Use the extract about the Future Zone leadership programmes to answer these questions.
(a) How many secondary schools and how many primary schools does Future Zone currently comprise?
(b) With whom could each participant discuss their progress back at their school?
(c) How many face-to-face days did the 'Middle Leadership' programme have?

Extract to read:
- - - - -

Bridging experience gaps between middle and senior leaders.

Participants completing the Future Zone Leadership Programme

22 October 2019

Future Zone is an educational improvement partnership of 21 schools in Islington, London, evolving out of an Education Action Zone formed in 1999. Future Zone currently comprises three secondary schools and 18 primary schools.

Over the past few years, Future Zone has collaborated with the UCL Centre for Educational Leadership at IOE on the creation of programmes for their new and emerging leaders.

Between 2017 and 2019, 20 of these partnership schools have engaged in two programmes: ‘Middle Leadership’ and ‘Stepping Up to Senior Leadership’, developing the leadership skills and identities of 83 teachers. Two of these teachers completed both programmes.

Challenge

In comparison to other countries in the OECD, teachers in England are young and move more quickly either up the career ladder or out of the profession. This results in middle leaders with relatively little experience, and with fewer ‘wise old colleagues’ around them to mentor or give them guidance. This picture is particularly true in London and so is a challenge for schools such as those in the Islington partnership.

The teachers on these programmes – some with several years’ experience, others with just two – had roles including assistant headteacher or vice principal; leads in literacy, maths, inclusion, or in a phase like Key Stage 1; heads of humanities, modern foreign languages, dance; or held other central roles such as SEN Coordinator or lead for Early Years.

Each participant had a line manager back at their school with whom they could discuss their progress on the programme.

Solution

The 'Stepping up to Senior Leadership' programme was made up of three face-to-face training days, inter-session tasks and readings, and a leadership for change project resulting in a presentation to their peers.

The 'Middle Leadership' programme – with content appropriate to colleagues at that stage in their careers – was similarly constructed, but with five face-to-face days spread across the year.

There were common ‘taught’ elements to each programme. They both began with a consideration of their identities as teachers and their transitions to middle leadership or emergence as leaders entering SLT.

- - - - -

Extracted records:
Relaxed structures from a DFT study of the reaction Si-H + HF → Si-F + H2 of one molecule with one Si-H bond in hydrogenated amorphous silicon carbonitride (SiCN:H) with 39% H (modelled as Si36N22C28H54)

They can include metastable forms, forms that only their symmetry keeps from distorting, and reference structures, such as a clean host or a free molecule. Many lattices were held, and may come from another functional. Learned potentials proposed many of the starting structures, and made any amorphous part.

A cell of the film with the gas or its products, at a minimum along the reaction's path (28 C, 1 F, 55 H, 22 N and 36 Si atoms), relaxed in r2SCAN+rVV10:
142
Lattice="11.2505 -0.0813 -0.3651 -0.0861 11.3931 0.3412 -0.3669 0.3356 11.7494" pbc="T T T"
Si 7.012 0.412 -0.008
H 9.201 2.841 0.101
C 9.474 3.905 0.119
Si 10.931 8.073 0.205
H 3.527 0.841 0.304
H 6 1.437 0.373
H 0.125 5.918 0.376
Si 3.966 6.353 0.422
Si 2.49 8.715 0.433
Si 5.392 9.024 0.453
H 9.217 9.625 0.524
N 9.432 8.667 0.77
N 0.957 9.306 0.945
Si 8.119 7.533 1.01
N 2.581 7.138 1.114
H 9.571 4.21 1.162
N -0.051 6.513 1.185
N 3.884 9.456 1.246
H 6 5.224 1.336
C 6.577 8.371 1.724
C 5.139 5.734 1.786
H 8.818 11.174 1.781
C 7.74 11.322 1.917
H 9.636 6.25 2.114
H 7.737 0.79 2.25
Si 1.315 6.732 2.222
H 6.988 3.017 2.306
H 4.576 4.97 2.34
N 8.701 6.589 2.359
Si 0.894 9.588 2.637
H 7.242 3.562 2.748
Si 7.073 9.821 2.842
Si 5.707 7.125 2.931
H 9.295 9.372 2.875
H -0.098 10.656 2.868
Si 3.912 9.349 3.021
H 10.975 4.636 3.078
N 0.51 7.998 3.195
H 1.983 1.154 3.347
N 2.104 5.717 3.343
H 4.148 3.007 3.465
N 2.372 9.965 3.47
H 5.257 11.391 3.465
H 9.656 1.072 3.624
C 5.408 10.315 3.646
H 9.372 4.215 3.656
H 1.743 4.849 3.734
N 4.182 7.703 3.671
C 8.607 9.245 3.729
C 10.435 4.225 3.932
Si 8.556 7.378 3.932
H 10.745 3.185 4.06
N 6.876 7.01 4.228
C 1.834 0.943 4.411
H 5.272 2.073 4.48
C 4.412 2.757 4.501
Si 3.035 6.647 4.511
C 9.316 0.668 4.584
H 8.256 0.928 4.705
H 0.83 1.305 4.662
H 6.034 4.927 4.654
H 5.442 10.183 4.737
Si 0.293 8.024 4.908
Si 9.498 10.208 5.025
Si 1.774 10.537 5.01
H 6.515 6.914 5.171
C 9.998 7.008 5.195
H 9.865 1.185 5.382
Si 2.959 2.017 5.378
Si 4.947 4.305 5.42
C 0.063 9.858 5.406
Si 10.502 5.229 5.504
N 1.884 7.532 5.476
N 1.882 3.324 5.626
N 3.621 5.448 5.642
H 0.962 2.978 5.891
H 8.268 4.543 6.198
Si 2.292 4.679 6.567
H 7.887 9.298 6.645
C 9.264 4.5 6.657
C 8.966 9.521 6.692
C 2.412 10.045 6.693
H 9.504 3.443 6.849
N 0.733 5.325 6.797
H 5.005 10.769 6.805
N 3.516 1.408 6.944
H 6.383 2.994 6.865
Si 9.875 7.876 6.923
C 5.56 3.696 7.093
F 6.662 6.185 7.075
Si 2.099 8.147 7.071
Si 0.605 10.048 7.225
H 0.66 6.034 7.533
Si 3.705 11.054 7.486
H 8.892 0.613 7.648
H 4.239 7.509 7.724
Si 4.188 2.73 7.932
C 0.409 8.284 7.886
H 6.365 8.397 8.039
C 2.998 4.194 8.223
Si 6.293 5.02 8.182
N 9.027 7.065 8.241
Si 9.284 10.603 8.176
Si 9.232 5.324 8.321
C 3.296 7.48 8.289
H 6.381 11.206 8.523
H 2.112 3.848 8.783
C -0.093 10.732 8.822
H 0.315 0.296 8.904
H 10.505 5.004 9.041
N 6.021 8.619 8.974
H 6.018 1.808 9.101
N 3.792 10.505 9.131
H 7.955 3.487 9.157
C 7.787 4.575 9.186
Si 3.558 5.747 9.157
N 5.298 5.856 9.297
C 4.963 1.904 9.388
Si 3.484 8.804 9.64
Si 0.431 9.02 9.604
C 8.406 9.828 9.625
Si 6.593 10.173 9.566
Si 8.846 7.976 9.752
Si 4.306 0.272 10.023
Si 5.906 7.297 10.108
H 4.94 2.601 10.237
N 10.512 8.191 10.267
H 2.457 1.749 10.531
N 1.952 8.999 10.452
H 8.919 10.312 10.463
H 7.628 1.409 10.83
C 2.948 5.459 10.912
Si 7.723 5.126 10.975
H 1.85 5.454 10.962
C 7.616 7.037 10.973
C 2.85 0.863 11.051
H 3.274 4.427 11.111
C 4.494 7.994 11.078
C 5.702 10.763 11.152
H 10.08 4.33 11.377
H 1.937 11.554 11.5
H 6.48 4.609 11.607

A cell of the film after the reaction, with the volatile product taken out (28 C, 1 F, 53 H, 22 N and 36 Si atoms), relaxed in r2SCAN+rVV10:

Relaxed structures: amorphous SiO2/HfO2 with an oxide layer of 75% Ca and 25% Ta

Each slab has the added oxide between SiO2 below and HfO2 above. Learned potentials melted, quenched and relaxed it. DFT then relaxed only its middle, for up to 12 steps.

A slab (Ca6Hf24O107Si24Ta2), relaxed in r2SCAN:
163
Lattice="10.5 0 0 0 10.5 0 0 0 29" pbc="T T F"
O 3.771 7.743 5.367
O 9.585 5.311 5.47
O 9.933 0.17 5.645
O 9.465 2.635 5.593
O 1.26 6.575 5.644
O 5.697 9.625 5.647
O 1.648 9.165 5.745
O 7.476 1.032 6.008
O 9.752 8.157 6.023
O 6.062 6.858 6.138
Si 2.315 7.725 6.063
Si 10.224 6.617 6.208
Si 5.131 8.196 6.154
O 4.958 1.707 6.344
Si 9.016 1.282 6.361
Si 9.757 3.975 6.399
Si 0.182 9.459 6.361
Si 6.038 0.501 6.47
O 5.662 4.224 6.712
O 0.708 3.971 7.116
Si 4.71 3.021 7.282
O 3.136 3.356 7.31
Si 5.891 5.716 7.312
O 8.655 4.036 7.587
O 2.402 7.455 7.673
O 4.741 8.423 7.725
O 9.818 6.382 7.78
O 0.458 9.829 7.937
O 6.136 0.165 8.03
O 9.345 1.273 7.982
Si 1.774 3.389 8.181
O 4.539 5.926 8.204
O 7.151 5.95 8.301
Si 8.667 5.42 8.421
Si 3.788 7.325 8.48
O 1.317 1.88 8.612
Si 0.189 0.711 8.77
O 5.104 2.772 8.826
O 1.799 4.416 9.443
Si 6.454 10.186 9.521
O 6.866 8.622 9.77
O 9.107 5.143 9.939
O 7.698 0.583 9.973
O 3.337 7.598 9.981
Ca 1.15 6.791 10.052
O 10.31 0.309 10.255
Si 5.327 3.368 10.366
O 6.546 4.448 10.398
O 5.257 10.459 10.615
O 3.97 4.108 10.828
Si 2.372 4.22 11.025
Si 8.876 0.333 11.074
Si 7.871 5.123 11.058
O 7.807 6.698 11.315
Si 7.434 8.254 11.292
O 5.684 2.29 11.527
O 8.741 9.237 11.523
O 1.705 2.897 11.593
O 1.915 5.569 11.742
O 8.9 1.78 11.79
Ca 4.063 8.764 11.885
Si 5.657 0.748 12.073
O 8.301 4.338 12.36
O 6.275 8.406 12.376
O 7.091 0.303 12.717
O 1.091 0.658 12.822
Si 1.136 2.212 13.004
Si 8.675 2.866 12.987
O 4.65 0.211 13.171
O 10.245 3.008 13.468
O 3.05 8.054 13.681
O 0.284 7.646 13.944
Ca 1.853 5.935 14.124
O 2.045 2.904 14.183
Ta 6.806 9.406 14.223
O 7.786 2.637 14.267
Ca 1.522 9.775 14.506
O 8.257 8.337 14.67
O 5.44 8.31 14.867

- - - - -

Solution to the problem:
(a) Future Zone currently comprises three secondary schools and 18 primary schools.
(b) Each participant could discuss their progress with a line manager.
(c) The 'Middle Leadership' programme had five face-to-face days.